▶ Task to complete: From the text on independent directors, list every organization named as an example in the sentence that mentions "a string of collapses of high profile companies".
** Opening Given passage block **
An Independent Director (also sometimes known as a outside director or non-executive director) is a director (member) of a board of directors who does not have a material or pecuniary relationship with company or related persons, except sitting fees. Independent Directors do not own shares in the company. (Some sources state non-executive directors are different from independent ones in that non-executive director are allowed to hold shares in the firm while independent directors are not.

 

The subject of corporate governance leapt to global business limelight from relative obscurity after a string of collapses of high profile companies like Enron, WorldCom, Parmalat in Italy, Satyam in India, the multinational newspaper group Hollinger Inc., New York Stock Exchange etc. Although there have been a number of reforms related to corporate governance, perhaps the single most important for the growth of independent directors was the promulgation of Clause 49 of the Stock Exchange Listing Agreement in 2000 by SEBI. In India as of 2004, a majority of the minimum seven directors of public companies having share capital in excess of Rs. 5 crore (Rs 50,000,000) should be independent.

 

INDEPENDENT DIRECTOR UNDER COMPANIES ACT, 1956

 

Before 2000, the Companies Act, 1956 does not talk about the Independent Director in the Board of the Indian company. The words “Independent Director” was firstly used in Clause 49 of the Listing Agreement under the heading of Corporate Governance. There after the DCA(now MCA) has made many changes under the Companies Act, 1956  like under section 292A, section 299, Section 309, Schedule Vi and Schedule XIII in which it discussed about the requirement of Independent Director.

 

INDEPENDENT DIRECTOR UNDER NEW COMPANIES ACT, 2013

 

The Corporate Affairs Minister Mr. Sachin Pilot has said on the Provision of Independent Director in his speech at the time of introduction of new Companies Act, 2013.

 

“We as a government can only provide the regulatory mechanism. We can only give an environment where good corporate governance takes place. Today, we have about 8.5 lakh companies and about two-third companies are family-owned. So, the role of independent directors becomes all the more important. The companies are large and public funds are invested and independent directors play a crucial role. Noting that good corporate governance has become a requirement of the day, Pilot said that minority shareholders also need to be given a say in the board decisions, as their money is as well invested in the company.”

 

Provisions covered under new Companies Act, 2013

 

There are some provisions under new Companies Act, 2013 which deal with the terms “independent director”. These are:

 

Section 2(47) deal with definition of independent directors

 

Section 134(3)(d) deal with  a statement on declaration of status of independent directors which will be attached with Directors’ Report of the Company.
** Closing Given passage block **
** Opening Information shown block **
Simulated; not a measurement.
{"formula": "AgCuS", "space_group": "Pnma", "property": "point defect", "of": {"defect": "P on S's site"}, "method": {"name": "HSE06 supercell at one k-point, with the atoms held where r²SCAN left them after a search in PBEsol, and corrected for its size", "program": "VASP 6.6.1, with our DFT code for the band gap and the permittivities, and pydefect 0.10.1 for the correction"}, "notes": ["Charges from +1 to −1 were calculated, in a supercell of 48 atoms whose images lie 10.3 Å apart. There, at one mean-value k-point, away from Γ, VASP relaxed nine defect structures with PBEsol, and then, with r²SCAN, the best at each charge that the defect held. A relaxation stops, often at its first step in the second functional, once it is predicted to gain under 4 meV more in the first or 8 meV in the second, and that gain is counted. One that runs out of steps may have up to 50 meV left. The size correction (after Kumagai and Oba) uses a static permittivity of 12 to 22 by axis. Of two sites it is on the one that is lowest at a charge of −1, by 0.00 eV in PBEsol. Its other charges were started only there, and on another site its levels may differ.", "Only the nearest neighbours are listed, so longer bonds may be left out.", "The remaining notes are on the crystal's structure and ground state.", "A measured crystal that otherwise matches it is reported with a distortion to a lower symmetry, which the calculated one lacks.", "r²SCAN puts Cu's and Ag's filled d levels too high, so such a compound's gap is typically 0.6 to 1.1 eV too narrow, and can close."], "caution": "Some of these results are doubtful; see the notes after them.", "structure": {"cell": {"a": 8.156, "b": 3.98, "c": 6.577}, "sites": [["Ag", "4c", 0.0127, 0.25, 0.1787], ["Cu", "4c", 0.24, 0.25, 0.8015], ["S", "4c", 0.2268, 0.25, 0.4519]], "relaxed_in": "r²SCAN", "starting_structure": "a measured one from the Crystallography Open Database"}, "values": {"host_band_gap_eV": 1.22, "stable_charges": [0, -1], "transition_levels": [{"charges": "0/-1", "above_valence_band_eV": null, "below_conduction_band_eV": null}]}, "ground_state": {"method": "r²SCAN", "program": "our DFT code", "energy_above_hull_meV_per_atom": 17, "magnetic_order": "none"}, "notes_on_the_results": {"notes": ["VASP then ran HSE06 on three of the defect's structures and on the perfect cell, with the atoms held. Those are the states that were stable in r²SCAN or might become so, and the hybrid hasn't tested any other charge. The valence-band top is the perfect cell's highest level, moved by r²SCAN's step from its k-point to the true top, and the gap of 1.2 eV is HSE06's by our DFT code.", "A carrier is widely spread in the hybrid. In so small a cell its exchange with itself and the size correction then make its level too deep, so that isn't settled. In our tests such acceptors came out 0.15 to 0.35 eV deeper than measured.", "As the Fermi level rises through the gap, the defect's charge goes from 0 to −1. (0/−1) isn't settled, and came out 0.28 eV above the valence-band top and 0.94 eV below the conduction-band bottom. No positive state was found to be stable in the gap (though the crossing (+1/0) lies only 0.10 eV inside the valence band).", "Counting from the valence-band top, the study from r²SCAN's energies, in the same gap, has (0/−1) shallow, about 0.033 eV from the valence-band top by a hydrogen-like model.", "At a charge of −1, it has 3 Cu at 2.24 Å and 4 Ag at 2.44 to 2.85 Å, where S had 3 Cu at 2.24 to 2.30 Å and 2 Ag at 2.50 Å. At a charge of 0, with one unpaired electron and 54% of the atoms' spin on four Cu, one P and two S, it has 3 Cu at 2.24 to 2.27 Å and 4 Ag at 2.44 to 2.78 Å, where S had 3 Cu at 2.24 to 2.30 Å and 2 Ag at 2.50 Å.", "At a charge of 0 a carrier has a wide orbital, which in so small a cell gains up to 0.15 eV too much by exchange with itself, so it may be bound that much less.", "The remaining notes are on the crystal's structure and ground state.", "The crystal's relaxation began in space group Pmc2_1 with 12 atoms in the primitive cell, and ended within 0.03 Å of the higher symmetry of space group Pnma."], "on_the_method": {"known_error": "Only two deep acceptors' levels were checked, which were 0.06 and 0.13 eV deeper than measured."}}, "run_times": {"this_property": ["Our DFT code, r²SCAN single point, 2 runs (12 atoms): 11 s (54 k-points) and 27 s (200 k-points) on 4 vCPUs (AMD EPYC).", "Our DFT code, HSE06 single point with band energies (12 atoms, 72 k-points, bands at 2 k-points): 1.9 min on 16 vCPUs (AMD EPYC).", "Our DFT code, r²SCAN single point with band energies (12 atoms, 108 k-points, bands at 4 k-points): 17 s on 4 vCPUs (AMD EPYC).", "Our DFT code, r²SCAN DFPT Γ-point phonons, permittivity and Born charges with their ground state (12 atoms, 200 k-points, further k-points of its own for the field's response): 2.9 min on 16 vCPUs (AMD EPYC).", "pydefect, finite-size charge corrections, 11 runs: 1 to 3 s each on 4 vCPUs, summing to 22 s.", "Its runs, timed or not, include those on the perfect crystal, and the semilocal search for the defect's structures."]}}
** Closing Information shown block **
** Opening Information shown block **
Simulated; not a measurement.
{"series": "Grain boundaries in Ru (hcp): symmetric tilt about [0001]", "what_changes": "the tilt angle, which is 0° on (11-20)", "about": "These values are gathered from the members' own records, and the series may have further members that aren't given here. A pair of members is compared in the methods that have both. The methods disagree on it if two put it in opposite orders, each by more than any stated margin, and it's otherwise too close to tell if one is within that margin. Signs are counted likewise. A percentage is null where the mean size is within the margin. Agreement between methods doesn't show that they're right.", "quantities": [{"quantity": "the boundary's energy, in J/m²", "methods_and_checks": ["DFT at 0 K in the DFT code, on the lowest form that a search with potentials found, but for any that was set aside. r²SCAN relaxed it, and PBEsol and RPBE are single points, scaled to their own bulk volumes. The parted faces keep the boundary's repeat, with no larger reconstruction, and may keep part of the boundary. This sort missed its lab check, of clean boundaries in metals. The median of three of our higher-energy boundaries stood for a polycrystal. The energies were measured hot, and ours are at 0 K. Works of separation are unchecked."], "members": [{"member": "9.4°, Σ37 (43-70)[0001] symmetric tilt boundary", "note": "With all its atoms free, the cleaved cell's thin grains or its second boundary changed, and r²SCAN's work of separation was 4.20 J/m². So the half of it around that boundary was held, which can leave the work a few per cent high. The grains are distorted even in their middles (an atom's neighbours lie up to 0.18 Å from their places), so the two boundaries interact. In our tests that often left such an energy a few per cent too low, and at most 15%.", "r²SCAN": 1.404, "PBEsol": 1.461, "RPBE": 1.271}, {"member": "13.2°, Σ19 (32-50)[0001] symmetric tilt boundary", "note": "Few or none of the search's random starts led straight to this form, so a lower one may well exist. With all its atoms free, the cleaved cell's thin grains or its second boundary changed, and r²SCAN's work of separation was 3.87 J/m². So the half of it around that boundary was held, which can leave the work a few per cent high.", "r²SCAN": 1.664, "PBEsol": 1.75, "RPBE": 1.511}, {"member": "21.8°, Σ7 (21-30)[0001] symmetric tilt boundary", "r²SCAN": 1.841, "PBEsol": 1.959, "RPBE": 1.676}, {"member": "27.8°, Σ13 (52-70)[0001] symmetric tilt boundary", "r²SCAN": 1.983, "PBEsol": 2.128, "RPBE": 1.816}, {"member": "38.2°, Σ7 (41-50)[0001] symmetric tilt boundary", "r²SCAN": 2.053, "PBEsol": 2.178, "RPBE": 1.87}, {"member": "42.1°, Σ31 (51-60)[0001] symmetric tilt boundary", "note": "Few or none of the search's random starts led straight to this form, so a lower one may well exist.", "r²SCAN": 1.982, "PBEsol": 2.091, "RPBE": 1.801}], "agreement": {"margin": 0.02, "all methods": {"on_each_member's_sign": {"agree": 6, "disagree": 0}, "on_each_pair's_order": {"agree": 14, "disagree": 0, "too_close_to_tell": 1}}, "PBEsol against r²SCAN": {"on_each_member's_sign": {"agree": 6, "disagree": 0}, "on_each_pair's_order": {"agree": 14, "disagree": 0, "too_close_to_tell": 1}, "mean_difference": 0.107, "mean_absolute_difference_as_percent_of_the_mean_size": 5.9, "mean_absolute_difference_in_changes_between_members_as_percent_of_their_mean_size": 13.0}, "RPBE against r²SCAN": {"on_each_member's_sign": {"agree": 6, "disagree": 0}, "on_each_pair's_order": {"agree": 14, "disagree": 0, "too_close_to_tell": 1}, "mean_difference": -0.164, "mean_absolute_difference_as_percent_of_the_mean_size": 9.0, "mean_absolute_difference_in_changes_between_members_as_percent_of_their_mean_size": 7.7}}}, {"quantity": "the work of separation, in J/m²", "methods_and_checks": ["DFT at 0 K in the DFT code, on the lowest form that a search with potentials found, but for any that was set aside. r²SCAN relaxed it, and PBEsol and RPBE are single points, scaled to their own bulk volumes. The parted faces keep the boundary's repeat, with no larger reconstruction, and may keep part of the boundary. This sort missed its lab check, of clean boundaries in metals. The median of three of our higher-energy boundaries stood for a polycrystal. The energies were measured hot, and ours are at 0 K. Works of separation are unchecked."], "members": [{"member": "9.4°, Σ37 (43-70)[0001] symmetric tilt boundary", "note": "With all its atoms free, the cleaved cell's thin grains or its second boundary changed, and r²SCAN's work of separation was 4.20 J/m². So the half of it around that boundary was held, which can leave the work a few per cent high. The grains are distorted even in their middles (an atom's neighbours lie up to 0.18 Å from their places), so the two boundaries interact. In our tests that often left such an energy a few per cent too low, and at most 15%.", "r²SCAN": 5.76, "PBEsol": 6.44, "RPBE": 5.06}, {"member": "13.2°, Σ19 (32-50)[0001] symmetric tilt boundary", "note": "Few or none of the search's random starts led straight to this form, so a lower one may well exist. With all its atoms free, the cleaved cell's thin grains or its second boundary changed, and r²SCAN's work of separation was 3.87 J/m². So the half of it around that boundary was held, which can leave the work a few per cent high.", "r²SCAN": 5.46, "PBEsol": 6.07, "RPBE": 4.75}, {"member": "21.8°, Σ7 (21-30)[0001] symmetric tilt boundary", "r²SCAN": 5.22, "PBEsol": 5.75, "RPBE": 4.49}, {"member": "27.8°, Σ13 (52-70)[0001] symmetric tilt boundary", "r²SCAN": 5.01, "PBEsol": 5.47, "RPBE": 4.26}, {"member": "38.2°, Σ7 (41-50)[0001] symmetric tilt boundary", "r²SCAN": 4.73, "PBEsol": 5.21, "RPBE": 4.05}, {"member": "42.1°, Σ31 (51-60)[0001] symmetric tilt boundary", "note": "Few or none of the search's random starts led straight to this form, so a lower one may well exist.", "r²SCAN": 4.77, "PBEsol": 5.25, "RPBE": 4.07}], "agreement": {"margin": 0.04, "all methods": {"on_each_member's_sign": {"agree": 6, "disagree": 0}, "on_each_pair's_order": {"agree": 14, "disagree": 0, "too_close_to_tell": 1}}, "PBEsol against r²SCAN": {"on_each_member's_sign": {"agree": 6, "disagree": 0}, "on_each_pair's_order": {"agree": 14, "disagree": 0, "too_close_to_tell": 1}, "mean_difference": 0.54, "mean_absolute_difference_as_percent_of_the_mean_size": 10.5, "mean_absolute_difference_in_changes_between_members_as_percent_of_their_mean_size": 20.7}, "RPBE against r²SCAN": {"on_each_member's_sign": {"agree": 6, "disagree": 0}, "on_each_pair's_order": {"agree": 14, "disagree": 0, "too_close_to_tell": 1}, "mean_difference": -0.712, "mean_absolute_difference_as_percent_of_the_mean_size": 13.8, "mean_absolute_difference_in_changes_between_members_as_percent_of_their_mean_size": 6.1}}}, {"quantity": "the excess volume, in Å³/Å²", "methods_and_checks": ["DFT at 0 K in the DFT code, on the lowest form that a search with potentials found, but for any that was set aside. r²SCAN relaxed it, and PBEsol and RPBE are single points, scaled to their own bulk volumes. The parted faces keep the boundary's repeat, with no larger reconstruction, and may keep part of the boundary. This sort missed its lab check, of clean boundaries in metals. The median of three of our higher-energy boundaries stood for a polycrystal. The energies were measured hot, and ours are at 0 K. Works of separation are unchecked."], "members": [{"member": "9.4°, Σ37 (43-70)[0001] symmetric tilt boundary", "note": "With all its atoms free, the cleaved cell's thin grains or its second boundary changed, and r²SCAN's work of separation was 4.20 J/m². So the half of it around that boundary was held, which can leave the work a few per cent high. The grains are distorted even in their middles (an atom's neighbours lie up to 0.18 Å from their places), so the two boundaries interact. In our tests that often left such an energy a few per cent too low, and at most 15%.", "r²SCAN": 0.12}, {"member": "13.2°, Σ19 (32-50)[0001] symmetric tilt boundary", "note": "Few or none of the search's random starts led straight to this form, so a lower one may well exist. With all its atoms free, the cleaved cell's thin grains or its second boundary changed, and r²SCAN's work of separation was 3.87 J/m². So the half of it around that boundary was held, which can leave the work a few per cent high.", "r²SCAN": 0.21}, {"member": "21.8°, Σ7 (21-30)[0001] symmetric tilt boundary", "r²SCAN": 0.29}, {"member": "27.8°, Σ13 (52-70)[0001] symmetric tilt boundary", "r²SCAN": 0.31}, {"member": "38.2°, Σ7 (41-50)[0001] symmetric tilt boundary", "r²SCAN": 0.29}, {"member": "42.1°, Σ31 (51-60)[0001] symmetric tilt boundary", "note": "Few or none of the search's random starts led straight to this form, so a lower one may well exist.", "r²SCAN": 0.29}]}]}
** Closing Information shown block **
▶ Task answer:
Enron
WorldCom
Parmalat
Satyam
Hollinger Inc.
New York Stock Exchange